Types of Asset-Based Loans
First, a comment on loan structure.
Asset-based borrowing can be structured as a revolving line of credit or a term loan (or a combination.)
Revolving line of credit – You’re able to borrow based on acceptable collateral at each line of credit draw. You can borrow as much as the lender will lend based on the collateral or you can borrow little or none. This is perfect for volatile, temporary or seasonal liquidity needs or as “liquidity insurance.”
Term Loan – You borrow a fixed amount for a fixed period of time. Asset-based term loans are typically structured for longer-life assets such as machinery and equipment.
Lenders will often agree to a term loan secured by M&E and a line of credit secured by accounts receivable and inventory.
Now let’s take a closer look at the types of collateral used to secure asset-based loans.
- Accounts Receivable: Sell or pledge your accounts receivables and use your customers’ credit to generate liquidity. Smaller deals generally require a true sale while larger deals can be structured as a collateralized line of credit.
- Purchase Orders: Purchase order financing provides financing early in the fulfillment cycle. With purchase order finance, you borrow money secured by the your customer’s purchase order. A PO finance company steps in and pays your suppliers.

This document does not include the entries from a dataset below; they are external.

In -6.172 5.987 0.013
Ga -2.958 3.044 0.07
Ga -9.16 9.304 0.074
Sb -1.405 1.328 1.363
Sb -7.63 1.636 1.509
Sb -10.787 4.632 1.536
Sb -1.48 7.81 1.483
Sb -4.605 10.829 1.548
Sb -4.451 4.566 1.636
Sb -7.699 7.683 1.575
Sb -10.367 10.776 1.913
Ga -0.034 2.986 2.929
Ga -3.027 0.108 3.041
Ga -6.152 9.253 3.032
Ga -6.12 3.147 3.103
Ga -9.236 6.167 3.079
Ga -3.049 6.294 3.063
Ga -12.227 9.303 3.115
Ga -9.051 0.275 3.26
Sb -1.593 4.544 4.42
Sb -4.559 1.606 4.582
Sb -7.691 4.65 4.637
Sb -10.725 7.719 4.601
Sb -4.621 7.758 4.625
Sb -7.708 10.707 4.6
Sb -1.525 10.822 4.594
Sb -10.786 1.662 4.673
Ga -12.295 0.01 6.128
Ga -3.088 3.176 6.106
In -12.258 5.975 6.101
Ga -2.997 9.236 6.134
Ga -9.198 3.138 6.227
Ga -6.145 6.194 6.155
Ga -9.261 9.261 6.176
In -6.093 12.299 6.206
Sb -1.469 1.676 7.597
Sb -1.554 7.614 7.642
Sb -4.634 4.648 7.701
Sb -7.695 7.734 7.691
Sb -10.765 10.837 7.694
Sb -7.747 1.556 7.775
Sb -4.453 10.672 7.846
Sb -10.696 4.551 7.874
Ga -3.182 0.437 9.137
Ga -0.058 9.25 9.085
Ga -6.254 3.177 9.219
Ga -3.077 6.168 9.236
Ga -9.314 0.088 9.325
Ga -9.276 6.291 9.277
Ga -6.184 9.246 9.274
Ga -12.255 3.002 9.367
Sb -2.153 10.557 10.15
Sb -7.908 4.554 10.739
Sb -4.652 7.662 10.743
Sb -4.706 1.717 10.837
Sb -1.533 4.625 10.777
Sb -10.841 7.853 10.833
Sb -7.696 10.827 10.774
Sb -10.984 1.306 10.977
Ga -6.142 0.013 12.311
Ga -9.385 2.98 12.295
Ga -12.312 6.173 12.299
Ga -3.186 9.251 12.267
Ca -0.161 11.127 12.255

Co in place of one Ga atom (CoGa27In4Sb32, atomic moments summing to 1.9 μB), loosely relaxed in r2SCAN+rVV10:
64
Lattice="0 12.3171 0 -12.3171 0 0 0 0 12.3171" pbc="T T T"
In -12.307 0.054 0.023
Ga -9.266 3.112 0.042
Ga -3.072 3.097 0.015
Ga -12.287 6.119 0.04
Ga -9.243 9.239 -0.001
Ga -3.065 9.247 0.003
Sb -7.708 1.534 1.535
Sb -1.539 7.692 1.532
Sb -4.617 10.784 1.532
Sb -10.89 4.507 1.649
Sb -4.602 4.58 1.581
Sb -7.768 7.744 1.595
Sb -10.736 10.737 1.597
Sb -1.55 1.686 1.663
Ga -9.265 6.118 3.047
Ga -9.241 0.014 3.099
Ga -3.062 0.021 3.053
Co -0.022 3.035 3.12
Ga -6.172 3.076 3.081
Ga -3.076 6.152 3.073
Ga -6.15 9.23 3.066
Ga -0.015 9.244 3.078
Sb -10.833 1.599 4.547
Sb -1.553 4.489 4.461
Sb -10.718 7.754 4.547
Sb -4.562 1.599 4.56
Sb -7.709 4.619 4.622
Sb -4.613 7.699 4.624
Sb -7.746 10.721 4.569
Sb -1.534 10.8 4.615
Ga -12.277 0.023 6.134
Ga -9.245 3.057 6.141
Ga -3.061 3.109 6.137
In -12.31 6.135 6.104
Ga -3.064 9.253 6.147
In -6.143 0.006 6.153
Ga -6.157 6.163 6.154
Ga -9.23 9.237 6.164
Sb -1.533 1.544 7.672
Sb -10.739 4.554 7.734
Sb -4.618 4.625 7.691
Sb -7.702 7.692 7.701
Sb -1.587 7.743 7.731
Sb -10.776 10.78 7.695
Sb -7.747 1.587 7.751
Sb -4.563 10.727 7.751
Ga -3.062 0.017 9.224
Ga -6.149 3.094 9.245
Ga -0.016 3.077 9.233
Ga -9.245 6.158 9.233
Ga -3.066 6.156 9.23
Ga -12.283 9.232 9.243
Ga -6.159 9.245 9.232
Ga -9.23 12.313 9.241
Sb -10.717 1.61 10.719
Sb -7.771 4.559 10.727
Sb -4.553 7.765 10.71
Sb -1.588 10.741 10.728
Sb -4.609 1.537 10.781
Sb -1.538 4.625 10.781
Sb -10.786 7.678 10.795
Sb -7.702 10.773 10.783
Ga -6.156 0.006 12.312
In -6.168 6.187 12.286

Co in place of one Ga atom (CoGa27In4Sb32, charge +2, atomic moments summing to 1.9 μB), relaxed in r2SCAN+rVV10:
64
Lattice="0 12.3171 0 -12.3171 0 0 0 0 12.3171" pbc="T T T"
Ga -6.156 0.014 -0.001
In -0.002 0.049 0.012
Ga -9.266 3.121 0.039
Ga -3.06 3.085 0.003
Ga -12.278 6.123 0.037
Ga -3.06 9.25 0.005
Sb -7.711 1.543 1.532
Sb -1.529 7.689 1.532
Sb -4.614 10.788 1.531
Sb -10.883 4.514 1.633
Sb -4.581 4.551 1.595
Sb -7.772 7.733 1.597
Sb -10.745 10.722 1.591
Sb -1.536 1.677 1.676
Ga -9.268 6.121 3.041
Ga -9.253 0.029 3.066
Ga -3.05 0.027 3.052
Co -0.007 3.049 3.138
Ga -6.173 3.079 3.092
Ga -3.064 6.162 3.058
Ga -6.136 9.245 3.053
Ga -0.007 9.245 3.092
Sb -1.564 4.493 4.495
Sb -10.72 7.741 4.549
Sb -10.821 1.578 4.576
Sb -4.56 1.595 4.555
Sb -7.716 4.62 4.614
Sb -4.62 7.687 4.618
Sb -7.766 10.716 4.555
Sb -1.54 10.794 4.618
Ga -12.278 0.022 6.141
In -6.15 0.017 6.14
Ga -9.253 3.081 6.136
Ga -3.06 3.108 6.148
In -0.002 6.143 6.113
Ga -6.162 6.161 6.146
Ga -3.065 9.25 6.141
Ga -9.233 9.237 6.159
Sb -1.536 1.536 7.677
Sb -7.758 1.592 7.749
Sb -10.737 4.561 7.746
Sb -4.622 4.625 7.687
Sb -7.701 7.69 7.694
Sb -1.591 7.747 7.741
Sb -4.577 10.717 7.741
Sb -10.78 10.774 7.694
Ga -3.073 0.02 9.219
Ga -6.141 3.101 9.236
Ga -0.004 3.085 9.238
Ga -9.235 6.174 9.241
Ga -3.066 6.16 9.231
Ga -12.285 9.238 9.244
Ga -6.164 9.244 9.233
Ga -9.227 12.316 9.237
Sb -10.718 1.601 10.722
Sb -7.773 4.551 10.728
Sb -4.559 7.757 10.719
Sb -1.596 10.736 10.72
Sb -4.616 1.534 10.78
Sb -1.539 4.622 10.785
Sb -10.79 7.676 10.797
Sb -7.7 10.776 10.783
In -6.15 6.174 12.3
Ga -9.235 9.243 12.309

Co in place of one Ga atom (CoGa27In4Sb32, charge -2, atomic moments summing to 1.8 μB), loosely relaxed in r2SCAN+rVV10:
64
Lattice="0 12.3171 0 -12.3171 0 0 0 0 12.3171" pbc="T T T"
Ga -3.081 3.078 0.001
Ga -9.235 9.234 0.001
Ga -3.086 9.228 0.004
Sb -7.696 1.541 1.537
Sb -10.774 4.618 1.538
Sb -1.548 7.686 1.544
Sb -4.629 10.766 1.545
Sb -1.596 1.579 1.592
Sb -4.578 4.556 1.603
Sb -7.758 7.735 1.604
Sb -10.737 10.719 1.59
Ga -6.213 3.116 3.122
Ga -0.004 3.078 3.076
Ga -9.198 6.101 3.123
Ga -3.1 6.177 3.098
Ga -6.139 9.216 3.098
Ga -0.009 9.227 3.083
Ga -9.236 12.31 3.074
Ga -3.088 12.305 3.084
Sb -10.781 1.533 4.612
Sb -4.564 1.607 4.559
Sb -1.605 4.557 4.575
Sb -10.708 7.75 4.558
Sb -7.759 10.711 4.576
Sb -1.548 10.766 4.626
Sb -7.592 4.721 4.747
Sb -4.664 7.651 4.661
Ga -9.208 3.106 6.094
Co -6.105 6.21 6.102
Ga -3.101 9.216 6.138
Ga 0 12.314 6.146
In -6.155 0.006 6.152
Ga -3.126 3.115 6.206
In -12.31 6.162 6.152
Ga -9.199 9.186 6.206
Sb -4.75 4.72 7.588
Sb -7.595 7.563 7.59
Sb -1.541 1.542 7.694
Sb -7.747 1.614 7.741
Sb -10.701 4.569 7.738
Sb -10.773 10.771 7.692
Sb -1.607 7.736 7.757
Sb -4.58 10.71 7.758
Ga -9.22 -0.001 9.217
Ga -12.312 3.096 9.218
Ga -6.102 3.107 9.203
Ga -3.128 6.1 9.195
Ga -9.209 6.211 9.203
Ga -6.212 9.185 9.194
Ga -0.004 9.235 9.232
Ga -3.079 12.311 9.231
Sb -10.709 1.604 10.705
Sb -7.743 4.571 10.696
Sb -4.562 7.751 10.704
Sb -1.594 10.721 10.731
Sb -4.616 1.535 10.775
Sb -1.543 4.618 10.772
Sb -10.779 7.7 10.775
Sb -7.695 10.77 10.77
In -12.302 0.014 12.298
Ga -9.22 3.095 12.307
Ga -12.316 6.167 12.311
In -6.153 6.161 12.307
Ga -6.148 12.314 12.311

Co in place of one Ga atom (CoGa27In4Sb32, charge -1, atomic moments summing to 2.5 μB), loosely relaxed in r2SCAN+rVV10:
64
Lattice="0 12.3171 0 -12.3171 0 0 0 0 12.3171" pbc="T T T"
In -0.011 0.03 0.002
Ga -9.27 3.112 0.039
Ga -3.063 3.061 0.015
Ga -12.29 6.121 0.037
Ga -9.244 9.234 0.002
Ga -3.071 9.244 0
Sb -7.707 1.535 1.537
Sb -1.541 7.691 1.537
Sb -4.621 10.78 1.534
Sb -1.529 1.655 1.643
Sb -10.879 4.515 1.642
Sb -4.568 4.569 1.589
Sb -7.762 7.736 1.595
Sb -10.731 10.736 1.591
Ga -3.057 0.02 3.039
Ga -9.271 6.118 3.046
Ga -9.259 0.021 3.102
Co -0.03 3.042 3.111
Ga -6.171 3.082 3.075
Ga -3.062 6.142 3.097
Ga -6.161 9.233 3.067
Ga -0.009 9.241 3.076
Sb -4.549 1.61 4.549
Sb -1.527 4.514 4.501
Sb -10.832 1.605 4.553
Sb -7.708 4.62 4.623
Sb -4.614 7.701 4.618
Sb -10.715 7.754 4.555
Sb -7.746 10.732 4.567
Sb -1.532 10.798 4.612
Ga -12.277 0.024 6.134
In -6.139 0.02 6.137
Ga -9.259 3.056 6.137
Ga -3.057 3.12 6.137
In -0.011 6.155 6.127
Ga -3.07 9.255 6.145
Ga -6.16 6.163 6.152
Ga -9.232 9.241 6.159
Sb -1.533 1.547 7.677
Sb -7.747 1.59 7.743
Sb -10.731 4.567 7.739
Sb -4.621 4.624 7.695
Sb -7.702 7.694 7.701
Sb -1.59 7.755 7.741
Sb -4.568 10.731 7.745
Sb -10.776 10.778 7.697
Ga -3.07 0.014 9.219
Ga -6.161 3.09 9.24
Ga -0.008 3.081 9.233
Ga -9.244 6.156 9.24
Ga -3.07 6.157 9.232
Ga -12.3 9.232 9.241
Ga -6.163 9.244 9.23
Ga -9.233 12.316 9.235
Sb -10.715 1.603 10.721
Sb -7.761 4.563 10.737
Sb -4.558 7.761 10.714
Sb -1.59 10.733 10.719
Sb -4.615 1.539 10.774
Sb -1.541 4.62 10.784
Sb -10.785 7.682 10.793
Sb -7.702 10.773 10.781
Ga -6.16 0.005 12.311
In -6.152 6.171 12.304

Co in place of one Ga atom (CoGa27In4Sb32, charge +1, atomic moments summing to 1.2 μB), loosely relaxed in r2SCAN+rVV10:
64
Lattice="0 12.3171 0 -12.3171 0 0 0 0 12.3171" pbc="T T T"
In -12.309 0.048 0.012
Ga -9.273 3.118 0.039
Ga -3.07 3.101 -0.001
Ga -12.287 6.126 0.034
Ga -3.073 9.25 0.001
Sb -7.71 1.544 1.533
Sb -1.533 7.693 1.532
Sb -4.619 10.787 1.533
Sb -4.586 4.564 1.597
Sb -7.767 7.742 1.599
Sb -10.74 10.724 1.597
Sb -1.536 1.681 1.681
Sb -10.901 4.5 1.659
Ga -9.273 6.123 3.043
Ga -9.26 0.028 3.068
Ga -3.065 0.019 3.056
Co -0.029 3.037 3.117
Ga -6.176 3.072 3.088
Ga -3.067 6.158 3.061
Ga -6.162 9.244 3.058
Ga -0.022 9.247 3.087
Sb -1.529 4.475 4.479
Sb -10.719 7.754 4.549
Sb -10.853 1.612 4.551
Sb -4.56 1.598 4.563
Sb -7.71 4.627 4.616
Sb -4.617 7.696 4.623
Sb -7.761 10.736 4.569
Sb -1.542 10.798 4.622
Ga -12.291 0.026 6.136
Ga -9.259 3.095 6.134
Ga -3.064 3.106 6.141
In -12.308 6.149 6.117
Ga -3.076 9.252 6.145
In -6.152 0.012 6.15
Ga -6.161 6.167 6.152
Ga -9.235 9.244 6.16
Sb -1.543 1.538 7.68
Sb -7.761 1.592 7.743
Sb -4.62 4.627 7.692
Sb -7.704 7.695 7.699
Sb -1.594 7.749 7.739
Sb -10.777 10.787 7.691
Sb -10.738 4.564 7.756
Sb -4.572 10.723 7.753
Ga -9.236 0.001 9.235
Ga -3.078 0.016 9.226
Ga -6.163 3.104 9.238
Ga -0.022 3.073 9.231
Ga -9.24 6.175 9.243
Ga -3.073 6.161 9.229
Ga -12.289 9.245 9.238
Ga -6.169 9.247 9.231
Sb -10.718 1.612 10.724
Sb -7.767 4.564 10.738
Sb -4.557 7.762 10.715
Sb -1.596 10.741 10.731
Sb -4.619 1.537 10.781
Sb -1.534 4.627 10.783
Sb -10.789 7.687 10.792
Sb -7.704 10.778 10.782
Ga -6.162 0.009 12.311
In -6.159 6.186 12.294
Ga -9.24 9.238 12.305

Fe in place of one Ga atom (FeGa27In4Sb32, charge -1, atomic moments summing to 3.5 μB), relaxed in r2SCAN+rVV10:
64
Lattice="0 12.3171 0 -12.3171 0 0 0 0 12.3171" pbc="T T T"
In -0.007 0.033 0.006
Ga -3.076 3.049 0.015
Ga -9.254 3.11 0.018
Ga -12.296 6.133 0.022
Ga -9.247 9.236 0.003
Ga -3.07 9.242 0.003
Sb -7.705 1.538 1.534
Sb -1.544 7.686 1.54
Sb -4.631 10.771 1.533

This is another way to borrow using your customers’ credit.
- Inventory: Many lines of credit are secured by accounts receivable and inventory. Raw materials and finished goods are generally accepted as eligible inventory collateral, usually at a discount to the book value. Revolving lines of credit can be structured to allow funding for seasonal increases in inventory.
- Machinery and Equipment: Almost all new and used equipment can be financed either as an equipment financing or an equipment lease. Soft costs can be wrapped into the lease. Start-ups can qualify for equipment finance.
- Commercial Real Estate: A company’s commercial real estate is usually financed separately from an asset-based credit facility but some lenders will include this asset class in their facility, either as bootstrap collateral for a line of credit or as a term loan.
- Intellectual Property: Many companies have invested heavily in product or service development and have a substantial IP asset on their balance sheets. IP can be added to a collateral pool in cases where the IP is commercialized and can be independently valued.
- Contracts: Contracts that represent monthly recurring revenue (e.g., for SaaS-based companies) can be used as collateral for a line of credit or term loan.